On Day 5, things go from bad to worse. During breakfast—bacon, fried eggs, and greasy potatoes—two troop members complain about having no money. At morning crafts, three members, knowing I am thrifty, ask me one at a time for money. Three times, I cheerfully say, “No way.” After lunch, a fellow troop member who asks me for money gets my cheeriest, “No way.” Later, back at the campsite, I see the latrine has more visitors than it has had all previous days combined. Visits that neither Nature nor greasy food are prompting.

Day 6, while hurriedly eating breakfast—pancakes, sausages, and greasy potatoes—I notice that no one asks me for money. During morning crafts and snack time, not a single request for money. At lunch, between bites of a ham and cheese sandwich and scoops of lime Jell-O with shriveled bananas, I hear the story.

It unfolds in menu-like pieces. First, is a tasty morsel about desperate times requiring desperate measures, flashlights, and a late night escapade. Next, a tidbit about holding ankles, arms reaching downward, and the probing of putrid depths. Then, the main course is served—loose socks, a failing grip, and a ghastly PLOP. Followed by a scream, a disgusting rescue, and a long shower with lots of soap. This story explains why the “spend thrifts” are silent today. They know that the thrifty are not enticed by an empty wallet.

On this trip to Heartland the wallet in the latrine memory greets me.
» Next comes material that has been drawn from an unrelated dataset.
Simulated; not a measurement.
{"material": "P2₁/c SrNb₂O₆(010) on P4/nmm BiOF(001)", "family": "junctions of semiconductors and insulators", "design": {"substrate": "BiOF", "film": "SrNb2O6", "fit": 1}, "method": "One abrupt interface between two stoichiometric slabs in vacuum, at 0 K, with the film strained to the substrate. Indices are on the axes of each space group's standard setting. Each crystal was relaxed beforehand in r²SCAN+rVV10 in VASP. The learned potential PET-MAD ranked its faces and endings, and with D3 chose the arrangement, and but for magnetic metals and some other magnets set the film's thinning and inner displacements and each slab's far face, which DFT holds as they are. r²SCAN+rVV10 in our DFT code (PAW, 480 eV, dipole correction) relaxed up to 6 Å on each side of the interface, and the same atoms of each slab alone, for up to three pairs of endings. The values are those of the pair with the highest work of separation less the cost of its two cuts, which is the potential's less what the bare slabs gain in DFT. Band edges are those of the unstrained bulk crystals in HSE06, plus any spin–orbit shift from r²SCAN in VASP, lined up by the atoms' potentials in each slab's middle, and followed to the interface along any field there.", "check_against_measurements": {"summary": "The valence offsets were compared with published measurements on 103 pairs, whatever face was measured, and the conduction offsets on 40, many of them derived from measured gaps. They were 0.91 and 0.93 eV off (root mean square). Half of the valence offsets were within 0.38 eV, but 19 missed by over 1 eV, and the worst by 3.9 eV. Sorted afterwards, those with a face that is said to be made neutral by a partly filled plane, or with a warning of a field, did no better than predicting no change, and those with a gap of over 6 eV were about 1.2 eV off. The work and the dipole are unchecked. About a fifth of the library was added after this comparison: most of its magnets, ordered alloys and semimetals, every crystal of over 24 atoms, and those with Pr, Nd or a noble gas.", "properties": {"valence offset": {"bar": "missed, with a mean error in a change of 0.92 eV, against a bar of 0.35 and 1.76 for predicting no change", "least_change_taken_as_resolved": "0.95 eV"}, "conduction offset": {"bar": "missed, with a mean error in a change of 0.70 eV, against a bar of 0.35 and 1.42 for predicting no change", "least_change_taken_as_resolved": "0.95 eV"}}}, "warnings": ["Only those faces of SrNb₂O₆ that have small cells were tried, so it may have one of lower energy.", "Nothing tests how far the two crystals would react in time, or whether this interface could be grown. Other faces, endings or oxygen contents can give very different values."], "substrate": {"formula": "BiOF", "space_group": "P4/nmm", "lattice_lengths_A": [3.729, 3.729, 6.179], "face": "(001)", "cells_in_the_ending": 1, "outer_planes_before_relaxing": "F, Bi at 0.8 Å, O₂ at 2.1 Å", "on_the_relaxed_bare_face": "each element's outermost atom lies at a depth of 0.0 Å for F, 0.8 Å for Bi and 2.1 Å for O", "r2scan_rvv10_gap_without_spin_orbit_coupling_eV": 3.78, "spin_orbit_coupling_included": true, "bare_ionisation_energy_eV": 7.44}, "film": {"formula": "SrNb2O6", "space_group": "P2_1/c", "lattice_lengths_A": [7.688, 5.586, 11.003], "face": "(010)", "cells_in_the_ending": 1, "outer_planes_before_relaxing": "O₂, O₃ at 0.4 Å, SrNb₂O at 1.0 Å, SrNb₂O at 1.4 Å", "on_the_relaxed_bare_face": "each element's outermost atom lies at a depth of 0.0 Å for O, 1.0 Å for Nb and 1.2 Å for Sr", "note": "The lattice lengths are the unstrained crystal's, and the bare levels the strained film's.", "r2scan_rvv10_gap_without_spin_orbit_coupling_eV": 3.51, "spin_orbit_coupling_included": true, "bare_ionisation_energy_eV": 7.66}, "fit": "1 cell of SrNb₂O₆(010) on 6 of BiOF(001), with [100] along [100], in 83.4 Å² and 234 atoms; the film is strained by +1.7% and −3.0% in the plane and +0.6% along its normal", "values": {"valence_offset_eV": 0.05, "work_of_separation_J_per_m2": 0.97, "shortest_distance_across_A": 2.19, "interface_dipole_eV": 0.27, "alignment": "between types I and II, as the two valence edges are nearly level"}, "standard_errors": {}, "definitions": {"valence_offset_eV": "The film's valence edge less the substrate's.", "work_of_separation_J_per_m2": "The energy to part the interface into two relaxed slabs, with the film still strained.", "shortest_distance_across_A": "The shortest distance between an atom of the substrate and one of the film.", "interface_dipole_eV": "How far joining raises the film's levels against the substrate's, from where a common vacuum level puts them."}, "search": ["the learned potential PET-MAD, with D3's dispersion, relaxed 32 placings, and has a work of separation of 0.99 J/m² for this one", "BiOF ends, before relaxing and in one cell of its face, in F, Bi at 0.8 Å, O₂ at 2.1 Å", "SrNb₂O₆ ends, before relaxing and in one cell of its face, in O₂, O₃ at 0.4 Å, SrNb₂O at 1.0 Å, SrNb₂O at 1.4 Å"], "bonding": "shortest distance across 2.19 Å (Nb–F, the film's atom first); contacts within 1.17 times their covalent radii and 0.7 Å of both atoms' shortest: Nb–F 2.4 per nm² at 2.19 Å, O–Bi 1.2 per nm² at 2.49 Å, Sr–F 4.8 per nm² at 2.57–2.76 Å", "structure": {"cell_A": [[7.458, 0.0, 0.0], [0.0, 11.187, 0.0], [0.0, 0.0, 50.4]], "symbols": "F Bi O O Bi F F Bi O O Bi F F Bi O O Bi F F Bi O O Bi F F Bi O O Bi F F Bi O O Bi F F Bi O O Bi F F Bi O O Bi F F Bi O O Bi F F Bi O O Bi F F Bi O O Bi F F Bi O O Bi F F Bi O O Bi F F Bi O O Bi F F Bi O O Bi F F Bi O O Bi F F Bi O O Bi F F Bi O O Bi F O O O O O Sr Nb O Nb Nb O Nb Sr O O O O O O O O O O Sr Nb O Nb Nb O Nb Sr O O O O O O O O O O Sr Nb O Nb Nb O Nb Sr O O O O O O O O O O Sr Nb O Nb Nb O Nb Sr O O O O O O O O O O Sr Nb O Nb Nb O Nb Sr O O O O O O O O O O Sr Nb O Nb Nb O Nb Sr O O O O O O O O O O Sr Nb O Nb Nb O Nb Sr O O O O O", "substrate_atoms": 108, "positions_from_the_learned_potential_A": [[2.0, 0.17, 6.71], [7.36, 1.75, 7.54], [7.44, 11.16, 8.84], [1.84, 1.85, 8.84], [1.82, 11.13, 10.13], [0.05, 1.94, 11.0], [1.86, 0.0, 12.88], [0.0, 1.86, 13.73], [0.0, 0.0, 15.03], [1.86, 1.86, 15.03], [1.86, 0.0, 16.33], [0.0, 1.86, 17.18], [2.0, 11.19, 19.07], [7.39, 1.79, 19.96], [0.02, 11.16, 21.26], [1.85, 1.92, 21.05], [1.84, 0.13, 22.66], [0.33, 1.99, 23.02], [2.0, 3.9, 6.71], [7.36, 5.47, 7.54], [7.44, 3.71, 8.84], [1.84, 5.58, 8.84], [1.82, 3.67, 10.13], [0.05, 5.67, 11.0], [1.86, 3.73, 12.88], [0.0, 5.59, 13.73], [0.0, 3.73, 15.03], [1.86, 5.59, 15.03], [1.86, 3.73, 16.33], [0.0, 5.59, 17.18], [1.95, 3.95, 19.02], [7.44, 5.61, 19.86], [7.42, 3.74, 21.16], [1.85, 5.61, 21.2], [1.84, 3.64, 22.45], [7.39, 5.86, 23.93], [2.0, 7.63, 6.71], [7.36, 9.2, 7.54], [7.44, 7.44, 8.84], [1.84, 9.3, 8.84], [1.82, 7.4, 10.13], [0.05, 9.4, 11.0], [1.86, 7.46, 12.88], [0.0, 9.32, 13.73], [0.0, 7.46, 15.03], [1.86, 9.32, 15.03], [1.86, 7.46, 16.33], [0.0, 9.32, 17.18], [1.78, 7.44, 19.07], [7.42, 9.3, 19.97], [0.0, 7.43, 21.24], [1.85, 9.3,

It is a powerful reminder that, while mottos, pomp, and handbooks may teach me about values such as thrift and cheerfulness, only experience can teach me what has genuine value. It is these teachings—not the bugle calls and campfire songs—that will get me through when the unexpected confronts me.

Looking more deeply at my experiences at Camp Mitigwa, I see that life’s gifts seldom come in neat packages with pretty bows. Often, her best gifts are messy, smelly, and disgusting. However, if I am able to think on my feet, willing to be uncomfortable, and brave enough to look to the unexpected, then I am prepared to courteously and cheerfully accept the best gifts that life offers me. Sometimes life’s greatest treasures are found in the most unlikely places.